Thursday, February 10, 2005
Get With the Program
Mark Steyn, writing for his British readers in the Spectator, observes that the Tory party, Britain's ostensible conservatives, lacks spine and vision - and risks ending up with nothing to conserve. Unlike their counterparts in America, the British conservatives are exhibiting all the worst traits of the two wings of our Democratic party.

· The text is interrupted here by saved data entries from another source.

Computed values

crystal; symmetry; case; functional; remark; result
AgAu5P; P4/mmm, #123; -; LDA; -; D(E) averaged from about 0.2 eV below to about 0.2 eV above EF 0.325 states/eV per atom
BaSrCrSnO6; F-43m; +3% biaxial strain in the (001) plane; LAK; -; "D(E) averaged from about 0.2 eV below to about 0.2 eV above EF 0.382 states/eV per atom; spin polarization near EF 99.99 %; maximum local spin moment 2.181 Bohr magnetons"
CrFe5Al4; P4/mmm, #123; +2.25% uniaxial strain along [001]; MN15-L; doubtful; "D(E) averaged from about 0.2 eV below to about 0.2 eV above EF 1.044 states/eV per atom; spin polarization near EF -70.84 %; maximum local spin moment 2.946 Bohr magnetons"
ZnBi2; P-3m1, #164; +1.8% shear strain between [1-100] and [0001]; r²SCAN; doubtful: the cells may differ in a second way, such as a distortion that only some of them made, so their differences needn't come from the stated change; D(E) averaged from about 0.2 eV below to about 0.2 eV above EF 0.371 states/eV per atom
Ba2Zn7Ga; P-4m2, #115; -; PBEsol; -; D(E) averaged from about 0.2 eV below to about 0.2 eV above EF 0.670 states/eV per atom
V2CrTi; P4/mmm; -; HSE06; -; "D(E) averaged from about 0.2 eV below to about 0.2 eV above EF 1.137 states/eV per atom; average Fermi velocity 4.669 10⁵ m/s; C11 253.1 GPa; C12 165.9 GPa; C13 151.0 GPa; C33 281.1 GPa"
columbium; Im-3m, #229; +1.6% biaxial strain in the (110) plane, other dimensions held; HISS+SOC; -; "D(E) averaged from about 0.2 eV below to about 0.2 eV above EF 1.244 states/eV per atom; average Fermi velocity 6.515 10⁵ m/s; energy relative to the unstrained structure 12.00 meV atom⁻¹; average in-plane stress (tensile positive) 6.332 GPa"
CuTi2Sb3; P-4m2; +3.6% shear strain between [100] and [001]; HSE06; -; D(E) averaged from about 0.2 eV below to about 0.2 eV above EF 0.383 states/eV per atom
ZrCo5; F-43m, #216; -; mBEEF; -; "D(E) averaged from about 0.2 eV below to about 0.2 eV above EF 0.939 states/eV per atom; spin polarization near EF -63.40 %; maximum local spin moment 1.910 Bohr magnetons"
NaInBi; P1, #1; -; LDA; -; D(E) averaged from about 0.2 eV below to about 0.2 eV above EF 0.117 states/eV per atom
PtAg2Au2; Cm, #8; on the lattice of PtCd2Ag2; PBEsol; -; D(E) averaged from about 0.2 eV below to about 0.2 eV above EF 0.324 states/eV per atom
Cu6Sn; R-3m, #166; -; LDA; -; D(E) averaged from about 0.2 eV below to about 0.2 eV above EF 0.285 states/eV per atom
WPt2Ni2; C2/m, #12; -; PBEsol; -; D(E) averaged from about 0.2 eV below to about 0.2 eV above EF 0.771 states/eV per atom
Mn3AlTe6; Pm, #6; at 4.5 GPa; PBEsol; doubtful: the average over energy may be far from the value at the Fermi level itself, and can even change the other way; D(E) averaged from about 0.2 eV below to about 0.2 eV above EF 0.499 states/eV per atom
Mn3FeB3C; Pm, #6; -; TASK; -; "D(E) averaged from about 0.2 eV below to about 0.2 eV above EF 0.341 states/eV per atom; spin polarization near EF 13.48 %; maximum local spin moment 2.773 Bohr magnetons"
BaMg2AgSi; I4mm; -; PBEsol+SOC; -; D(E) averaged from about 0.2 eV below to about 0.2 eV above EF 0.439 states/eV per atom
Pt2Cu2Mn; R-3m, #166; on the lattice of Pt2Cu2Al; HISS; -; "D(E) averaged from about 0.2 eV below to about 0.2 eV above EF 0.444 states/eV per atom; spin polarization near EF -27.50 %; maximum local spin moment 4.254 Bohr magnetons"
Ti4FePd3; P4/mmm; -; vdW-DF; -; D(E) averaged from about 0.2 eV below to about 0.2 eV above EF 1.064 states/eV per atom
InGa4P2Sb3; Imm2, #44; -; v2-sregTM; -; D(E) averaged from about 0.2 eV below to about 0.2 eV above EF 0.013 states/eV per atom
W2Ru5Cu; Amm2, #38; -; PBEsol; -; "D(E) averaged from about 0.2 eV below to about 0.2 eV above EF 0.793 states/eV per atom; Hill shear modulus 155.3 GPa; Hill-averaged Young's modulus 401.2 GPa; Poisson's ratio νH in the Hill approximation 0.291; speed of sound (longitudinal, polycrystalline) 6.087 km/s; vt (polycrystal) 3.302 km/s"
Mo3NbCN3; Amm2, #38; on the lattice of Zr3NbCN3; LDA; -; D(E) averaged from about 0.2 eV below to about 0.2 eV above EF 0.741 states/eV per atom
NiSb2Se6; C2/m, #12; -; rVV10; -; D(E) averaged from about 0.2 eV below to about 0.2 eV above EF 0.477 states/eV per atom
Cu3Mg; Pm-3m; -; r2SCAN-L; -; D(E) averaged from about 0.2 eV below to about 0.2 eV above EF 0.311 states/eV per atom
Cd3Y3AgCuZn; P-6, #174; -; r²SCAN; -; D(E) averaged from about 0.2 eV below to about 0.2 eV above EF 0.681 states/eV per atom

As a result, the Tory party looks a lot more like the Democratic party and the Australian Labor party than its nominal ideological soulmates. For one thing, they’re losers. Last year, after the Spanish election, after the failure to find WMD, after new commissions and reports every other week, and the sense from the press that the ‘BUSH LIED!!/ BLAIR LIED!!!!’ stuff could be made to stick, they fell for the received wisdom that Iraq would prove an electoral liability for the three musketeers of the Anglosphere. Instead, John Howard won big, and so did Bush, and so will Blair. Meanwhile, Iraq is more of a liability for their oppositions: the Democrats are split between a noisy anti-war faction (Howard Dean, Ted Kennedy) and a bunch of pusillanimous, jelly-spined, finger-in-the-windy weathervane pols who don’t know whether they’re for it or against it until their consultants run it by the focus groups (Kerry, Edwards, 2008 contender Evan Bayh).
Lord Hurd (a Tory MP) evidently thinks ‘nation-building’ is utopian hooey. Maybe it is. But one reason the region is in the mess it’s in is that, in 1922, fag-end British imperialism was too fainthearted to inculcate British ‘nation-building’ values (as in India) but still arrogant enough to complicate their politics, impose weak outside emirs as their kings, elevate minority groups into the ruling class — and then scram. It’s no coincidence that the region of the world that causes the most trouble for the rest is the one the Western imperialists stayed in just long enough to screw up but not long enough to do any good in.
Right now, Bush is the only strategic game in town. He intends to change, by one means or another, the problem regimes in the Middle East — which is almost all of them — and shrivel their ideological exports. It’s an ambitious strategy, but so far it’s working out, and at a level of casualties that any previous generation, in Britain or America, would have recognised as the lowest in history. Maybe the Tory nay-sayers have a better idea, but, if not, elegant, languid, limp toff complacency isn’t going to cut it. British Conservatives should get on side, before there’s nothing left to conserve.